The New York Times reported on Friday that the U.S. Department of Justice is preparing an announcement that five banks will plead guilt to criminal charges:
"... Barclays, JPMorgan Chase, Citigroup and the Royal Bank of Scotland will collectively pay several billion dollars and plead guilty to criminal antitrust violations for rigging the price of foreign currencies... Most if not all of the pleas are expected to come from the banks’ holding companies... a first for Wall Street giants that until now have had only subsidiaries or their biggest banking units plead guilty."
"... foreign currency misconduct at UBS. As part of that deal, prosecutors are taking the rare step of tearing up a 2012 nonprosecution agreement with the bank over the manipulation of benchmark interest rates..."
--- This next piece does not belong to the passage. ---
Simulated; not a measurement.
{"formula": "Ba2PdPtCu6", "space_group": "R-3m", "property": "relaxed structure and formation energy", "method": {"name": "r²SCAN", "program": "dft", "known_error": "On alloys and other crystals with few anions or none in our tests, it missed measured formation enthalpies by 0.05 eV per atom and volumes by 1.5% on average. Its competing phases and elements may have used any of our builds. Put on one zero, their energies agreed within 0.13 meV per atom in nine of ten, but about one magnetic run in fifty ended in another state."}, "notes": ["DFT took every step of the relaxation. No distortion of lower symmetry was looked for, except any that an order of spins or orbitals brings, so the crystal may be unstable against one.", "The values with spin–orbit coupling rest on a further run, with no atom moved. All the others leave it out.", "The hull is built from a list of measured and predicted phases of these elements, in the same method. Most of those were relaxed by a learned potential and then loosely by DFT, which in a few left the potential's cell as it was.", "In our tests the cohesive energies of 22 transition metals missed by 0.4 eV per atom on average, and a compound carries its elements' errors in proportion.", "The formation energy is relative to bcc Ba, fcc Pd (ferromagnetic in r²SCAN, unlike the real metal; the moments lower that metal by about 10 meV per Pd atom), fcc Pt and fcc Cu.", "Our list of phases has no other structure of this formula, so none was compared."], "caution": "Some of these results are doubtful; see the notes after them.", "structure": {"cell": {"a": 6.534, "c": 16.319}, "sites": [["Ba", "6c", 0, 0, 0.3025], ["Pd", "3a", 0, 0, 0], ["Pt", "3b", 0, 0, 0.5], ["Cu", "18h", 0.1242, 0.8758, 0.1281]], "relaxed_in": "r²SCAN", "before_relaxation": {"source": "a calculated one from the Alexandria database", "space_group": "R-3", "cell": {"a": 6.593, "c": 16.651}, "sites": [["Ba", "6c", 0, 0, 0.301], ["Pd", "3a", 0, 0, 0], ["Pt", "3b", 0, 0, 0.5], ["Cu", "18f", 0.0835, 0.5295, 0.7935]]}}, "values": {"formation_energy_eV_per_atom": -0.2, "energy_above_hull_meV_per_atom": 96, "cohesive_energy_eV_per_atom": 3.92, "band_gap_eV": 0.0, "states_at_fermi_level_per_eV_per_atom": 0.09, "unenhanced_sommerfeld_coefficient_mJ_per_K2_per_mol_of_atoms": 0.2, "density_g_per_cm3": 7.91, "volume_Å3_per_atom": 20.11, "magnetic_order": "none", "formation_energy_with_spin_orbit_eV_per_atom": -0.196, "band_gap_with_spin_orbit_eV": 0.0, "states_at_fermi_level_with_spin_orbit_per_eV_per_atom": 0.08, "dimensions_of_bonding": 3, "is_polar": false, "nearest_neighbours_Å": {"Cu–Cu": 2.43, "Pt–Cu": 2.45, "Pd–Cu": 2.52, "Ba–Cu": 3.17}, "neighbours": {"Ba": "12 Cu (3 at 3.17, 3 at 3.51 and 6 at 3.66 Å), 1 Pt at 3.22 Å, 3 Pd at 3.81 Å and 3 Ba at 3.90 Å", "Pd": "6 Cu at 2.52 Å and 6 Ba at 3.81 Å [icosahedron]", "Pt": "6 Cu at 2.45 Å and 2 Ba at 3.22 Å", "Cu": "4 Cu (2 at 2.43 and 2 at 2.68 Å), 1 Pt at 2.45 Å, 1 Pd at 2.52 Å and 4 Ba (1 at 3.17, 1 at 3.51 and 2 at 3.66 Å) [2 more Cu at 3.62 Å]"}, "lowest_mixture_of_other_formulas": [{"formula": "Cu", "share_of_atoms": 0.6}, {"formula": "BaPd", "space_group": "P6_3/mmc", "share_of_atoms": 0.2, "formation_energy_eV_per_atom": -0.589, "structure_is_from": "the Materials Project"}, {"formula": "BaPt", "space_group": "P6_3/mmc", "share_of_atoms": 0.2, "formation_energy_eV_per_atom": -0.893, "structure_is_from": "the Materials Project"}], "energy_above_that_mixture_meV_per_atom": 96, "lower_form_from_a_second_start": {"space_group": "R-3", "cell": {"a": 6.427, "c": 16.27}, "sites": [["Ba", "6c", 0, 0, 0.3118], ["Pd", "3a", 0, 0, 0], ["Pt", "3b", 0, 0, 0.5], ["Cu", "18f", 0.0498, 0.2388, 0.1343]]}}, "notes_on_the_results": {"notes": ["The states at the Fermi level are averaged over about 0.1 eV. Its bands overlap so little that this average may be what gives it most of them, so they and the Sommerfeld coefficient are only rough.", "The crystal's relaxation began in space group R-3 with 10 atoms in the primitive cell, and ended within 0.03 Å of the higher symmetry of space group R-3m.", "Started from a learned potential's guess instead, DFT relaxes the crystal into another form, with space group R-3 and 19.40 Å³ per atom, which is 6 meV per atom lower, and which the energy above the hull doesn't count.", "Neighbours in that form: Ba has 1 Pt at 3.06 Å, 9 Cu (3 at 3.21, 3 at 3.36 and 3 at 3.51 Å), 3 Pd at 3.73 Å and 3 Ba at 3.78 Å. Pd has 6 Cu at 2.60 Å and 6 Ba at 3.73 Å. Pt has 6 Cu at 2.48 Å and 2 Ba at 3.06 Å. Cu has 5 Cu (2 at 2.43, 2 at 2.64 and 1 at 2.67 Å), 1 Pt at 2.48 Å, 1 Pd at 2.60 Å and 3 Ba (1 at 3.21, 1 at 3.36 and 1 at 3.51 Å).", "The other values and the later notes are of the crystal, and not of that form.", "No moments survive from a start with parallel spins.", "Any gap is under 0.05 eV, as the valence and conduction bands touch or nearly do.", "With spin–orbit coupling any gap is at most 0.02 eV.", "Its bands, in r²SCAN, touch or overlap only slightly, and that functional can close a real gap."]}, "run_times": {"relaxation_and_ground_state": ["The learned potential PET-MAD, first guess at the structure, which DFT may not use (10 atoms): 10 s on 4 vCPUs (AMD EPYC).", "r²SCAN single point, 7 runs (10 atoms): from 9 s (4×4×4 k-mesh, spin-polarised, light settings) to 29 s (6×6×6 k-mesh) on 4 vCPUs, summing to 2.1 min.", "r²SCAN single point, 3 runs (10 atoms): from 5 s (6×6×6 k-mesh, spin-polarised, light settings) to 9 s (448 k-points) on 16 vCPUs, summing to 20 s.", "r²SCAN relaxation, 3 runs (10 atoms): from 6 s (6×6×6 k-mesh, 2 steps) to 39 s (98 k-points, 12 steps) on 16 vCPUs (Intel Xeon), summing to 63 s.", "r²SCAN relaxation (10 atoms, 50 k-points, 4 steps): 16 s on 4 vCPUs (Intel Xeon).", "r²SCAN single point with band energies, 2 runs (10 atoms, 5×5×5 k-mesh): 10 s (bands at 92 k-points) and 34 s (bands at 692 k-points) on 16 vCPUs (Intel Xeon).", "r²SCAN single point with band energies, 2 runs (10 atoms, 5×5×5 k-mesh): 19 s (bands at 15 k-points) and 30 s (bands at 60 k-points) on 4 vCPUs (Intel Xeon).", "r²SCAN single point with density of states (10 atoms, 98 k-points, 784-point k-mesh for the density of states): 12 s on 16 vCPUs (Intel Xeon).", "r²SCAN+SOC single point with density of states (10 atoms, 98 k-points, 784-point k-mesh for the density of states): 3.4 min on 16 vCPUs (Intel Xeon).", "r²SCAN+SOC single point with band energies (10 atoms, 98 k-points, bands at 12 k-points): 14 s on 16 vCPUs (Intel Xeon).", "Together these used 1.8 vCPU-hours."]}}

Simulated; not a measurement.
{"series": "Ions by the loss of Et from SnEt₄₋ₙClₙ, in the gas", "what_changes": "the number of Et ligands that Cl replaces, n", "about": "These values are gathered from the members' own records, and the series may have further members that aren't given here. A pair of members is compared in the methods that have both. The methods disagree on it if two put it in opposite orders, each by more than any stated margin, and it's otherwise too close to tell if one is within that margin. Signs are counted likewise. A percentage is null where the mean size is within the margin. Agreement between methods doesn't show that they're right.", "quantities": [{"quantity": "the threshold at 0 K of dissociative attachment, with the electron on what is lost, in eV", "methods_and_checks": ["A threshold is the least energy that an electron has to bring for the parts at rest, with no barrier or resonance calculated, and a negative one means that the step gives out energy. Single points in PySCF, in a triple-zeta basis with diffuse functions (quadruple zeta for CCSD(T)), on ωB97X-D3(BJ) structures, with a shared spin–orbit shift and, unless the value is vertical, zero-point energy. A member may never have been made. Thresholds of attachment aren't checked against measurements."], "members": [{"member": "e⁻ + SnEt4 → SnEt3 + C2H5⁻", "ωB97M-V": 3.01, "PBE0-D3(BJ)": 3.03, "r²SCAN-D4": 2.87, "B2GP-PLYP-D3(BJ)": 3.07}, {"member": "e⁻ + SnEt3Cl → SnEt2Cl + C2H5⁻", "ωB97M-V": 2.99, "PBE0-D3(BJ)": 3.0, "r²SCAN-D4": 2.84, "B2GP-PLYP-D3(BJ)": 3.05}, {"member": "e⁻ + SnEt2Cl2 → SnEtCl2 + C2H5⁻", "ωB97M-V": 2.95, "PBE0-D3(BJ)": 2.95, "r²SCAN-D4": 2.79, "B2GP-PLYP-D3(BJ)": 3.0}, {"member": "e⁻ + SnEtCl3 → SnCl3 + C2H5⁻", "ωB97M-V": 3.02, "PBE0-D3(BJ)": 3.04, "r²SCAN-D4": 2.89, "B2GP-PLYP-D3(BJ)": 3.1}], "agreement": {"margin": 0.05, "all methods": {"on_each_member's_sign": {"agree": 4, "disagree": 0}, "on_each_pair's_order": {"agree": 2, "disagree": 0, "too_close_to_tell": 4}}, "PBE0-D3(BJ) against ωB97M-V": {"on_each_member's_sign": {"agree": 4, "disagree": 0}, "on_each_pair's_order": {"agree": 2, "disagree": 0, "too_close_to_tell": 4}, "mean_difference": 0.0125, "mean_absolute_difference_as_percent_of_the_mean_size": 0.4, "mean_absolute_difference_in_changes_between_members_as_percent_of_their_mean_size": null}, "r²SCAN-D4 against ωB97M-V": {"on_each_member's_sign": {"agree": 4, "disagree": 0}, "on_each_pair's_order": {"agree": 2, "disagree": 0, "too_close_to_tell": 4}, "mean_difference": -0.145, "mean_absolute_difference_as_percent_of_the_mean_size": 4.8, "mean_absolute_difference_in_changes_between_members_as_percent_of_their_mean_size": null}, "B2GP-PLYP-D3(BJ) against ωB97M-V": {"on_each_member's_sign": {"agree": 4, "disagree": 0}, "on_each_pair's_order": {"agree": 2, "disagree": 0, "too_close_to_tell": 4}, "mean_difference": 0.0625, "mean_absolute_difference_as_percent_of_the_mean_size": 2.1, "mean_absolute_difference_in_changes_between_members_as_percent_of_their_mean_size": null}}}, {"quantity": "the threshold at 0 K of dissociative ionisation, in eV", "methods_and_checks": ["A threshold is the least energy that an electron has to bring for the parts at rest, with no barrier or resonance calculated, and a negative one means that the step gives out energy. Single points in PySCF, in a triple-zeta basis with diffuse functions (quadruple zeta for CCSD(T)), on ωB97X-D3(BJ) structures, with a shared spin–orbit shift and, unless the value is vertical, zero-point energy. A member may never have been made. The check that follows covers only the members that are marked as within it. On 16 measured thresholds of dissociative ionisation (of halomethanes, three hydrides and three carbonyls), ωB97M-V is off by a mean of 0.25 eV (2.1%), which passes the limit of 3% that was set beforehand, as do its trends."], "members": [{"member": "e⁻ + SnEt4 → SnEt3⁺ + C2H5 + 2 e⁻", "ωB97M-V": 8.88, "PBE0-D3(BJ)": 8.72, "r²SCAN-D4": 8.61, "B2GP-PLYP-D3(BJ)": 8.81}, {"member": "e⁻ + SnEt3Cl → SnEt2Cl⁺ + C2H5 + 2 e⁻", "ωB97M-V": 9.5, "PBE0-D3(BJ)": 9.34, "r²SCAN-D4": 9.2, "B2GP-PLYP-D3(BJ)": 9.43}, {"member": "e⁻ + SnEt2Cl2 → SnEtCl2⁺ + C2H5 + 2 e⁻", "ωB97M-V": 10.37, "PBE0-D3(BJ)": 10.22, "r²SCAN-D4": 10.09, "B2GP-PLYP-D3(BJ)": 10.31}, {"member": "e⁻ + SnEtCl3 → SnCl3⁺ + C2H5 + 2 e⁻", "ωB97M-V": 11.45, "PBE0-D3(BJ)": 11.35, "r²SCAN-D4": 11.23, "B2GP-PLYP-D3(BJ)": 11.44}], "agreement": {"margin": 0.05, "all methods": {"on_each_member's_sign": {"agree": 4, "disagree": 0}, "on_each_pair's_order": {"agree": 6, "disagree": 0}}, "PBE0-D3(BJ) against ωB97M-V": {"on_each_member's_sign": {"agree": 4, "disagree": 0}, "on_each_pair's_order": {"agree": 6, "disagree": 0}, "mean_difference": -0.142, "mean_absolute_difference_as_percent_of_the_mean_size": 1.4, "mean_absolute_difference_in_changes_between_members_as_percent_of_their_mean_size": 2.2}, "r²SCAN-D4 against ωB97M-V": {"on_each_member's_sign": {"agree": 4, "disagree": 0}, "on_each_pair's_order": {"agree": 6, "disagree": 0}, "mean_difference": -0.268, "mean_absolute_difference_as_percent_of_the_mean_size": 2.7, "mean_absolute_difference_in_changes_between_members_as_percent_of_their_mean_size": 2.9}, "B2GP-PLYP-D3(BJ) against ωB97M-V": {"on_each_member's_sign": {"agree": 4, "disagree": 0}, "on_each_pair's_order": {"agree": 6, "disagree": 0}, "mean_difference": -0.0525, "mean_absolute_difference_as_percent_of_the_mean_size": 0.5, "mean_absolute_difference_in_changes_between_members_as_percent_of_their_mean_size": 2.2}}}, {"quantity": "the threshold at 0 K of dissociative attachment, with the electron on what remains, in eV", "methods_and_checks": ["A threshold is the least energy that an electron has to bring for the parts at rest, with no barrier or resonance calculated, and a negative one means that the step gives out energy. Single points in PySCF, in a triple-zeta basis with diffuse functions (quadruple zeta for CCSD(T)), on ωB97X-D3(BJ) structures, with a shared spin–orbit shift and, unless the value is vertical, zero-point energy. A member may never have been made. Thresholds of attachment aren't checked against measurements."], "members": [{"member": "e⁻ + SnEt4 → SnEt3⁻ + C2H5", "ωB97M-V": 1.15, "PBE0-D3(BJ)": 1.13, "r²SCAN-D4": 0.87, "B2GP-PLYP-D3(BJ)": 1.13}, {"member": "e⁻ + SnEt3Cl → SnEt2Cl⁻ + C2H5", "ωB97M-V": 0.44, "PBE0-D3(BJ)": 0.44, "r²SCAN-D4": 0.21, "B2GP-PLYP-D3(BJ)": 0.42}, {"member": "e⁻ + SnEt2Cl2 → SnEtCl2⁻ + C2H5", "ωB97M-V": -0.37, "PBE0-D3(BJ)": -0.38, "r²SCAN-D4": -0.57, "B2GP-PLYP-D3(BJ)": -0.4}, {"member": "e⁻ + SnEtCl3 → SnCl3⁻ + C2H5", "ωB97M-V": -1.32, "PBE0-D3(BJ)": -1.34, "r²SCAN-D4": -1.52, "B2GP-PLYP-D3(BJ)": -1.37}], "agreement": {"margin": 0.05, "all methods": {"on_each_member's_sign": {"agree": 4, "disagree": 0}, "on_each_pair's_order": {"agree": 6, "disagree": 0}}, "PBE0-D3(BJ) against ωB97M-V": {"on_each_member's_sign": {"agree": 4, "disagree": 0}, "on_each_pair's_order": {"agree": 6, "disagree": 0}, "mean_difference": -0.0125, "mean_absolute_difference_as_percent_of_the_mean_size": 1.5, "mean_absolute_difference_in_changes_between_members_as_percent_of_their_mean_size": 0.9}, "r²SCAN-D4 against ωB97M-V": {"on_each_member's_sign": {"agree": 4, "disagree": 0}, "on_each_pair's_order": {"agree": 6, "disagree": 0}, "mean_difference": -0.227, "mean_absolute_difference_as_percent_of_the_mean_size": 27.7, "mean_absolute_difference_in_changes_between_members_as_percent_of_their_mean_size": 3.3}, "B2GP-PLYP-D3(BJ) against ωB97M-V": {"on_each_member's_sign": {"agree": 4, "disagree": 0}, "on_each_pair's_order": {"agree": 6, "disagree": 0}, "mean_difference": -0.03, "mean_absolute_difference_as_percent_of_the_mean_size": 3.7, "mean_absolute_difference_in_changes_between_members_as_percent_of_their_mean_size": 1.2}}}]}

Most of the same banks paid about $4 billion in fines in 2014 for foreign exchange abuses. There is some maneuvering happening:
"... the banks’ lawyers are also seeking assurances from federal regulators — including the Securities and Exchange Commission and the Labor Department — that the banks will not be barred from certain business practices after the guilty pleas, the people said. While the S.E.C.’s five commissioners have not yet voted on the requests for waivers, which would allow the banks to conduct business as usual despite being felons, the people briefed on the matter expected a majority of commissioners to grant them."
Will bank executives go to prison? They should. Felons usually serve jail time and are barred from certain businesses. Rather, only the poor and not-connected-politically felons seem to experience these consequences.
This banking misconduct will continue as long as the money they make exceeds the fines, they can raise fees to easily pay for any fines, the fines and penalties are tax deductible, and the risk of going to jail is low. This must change. It's time for voters to gather your torches and pitchforks.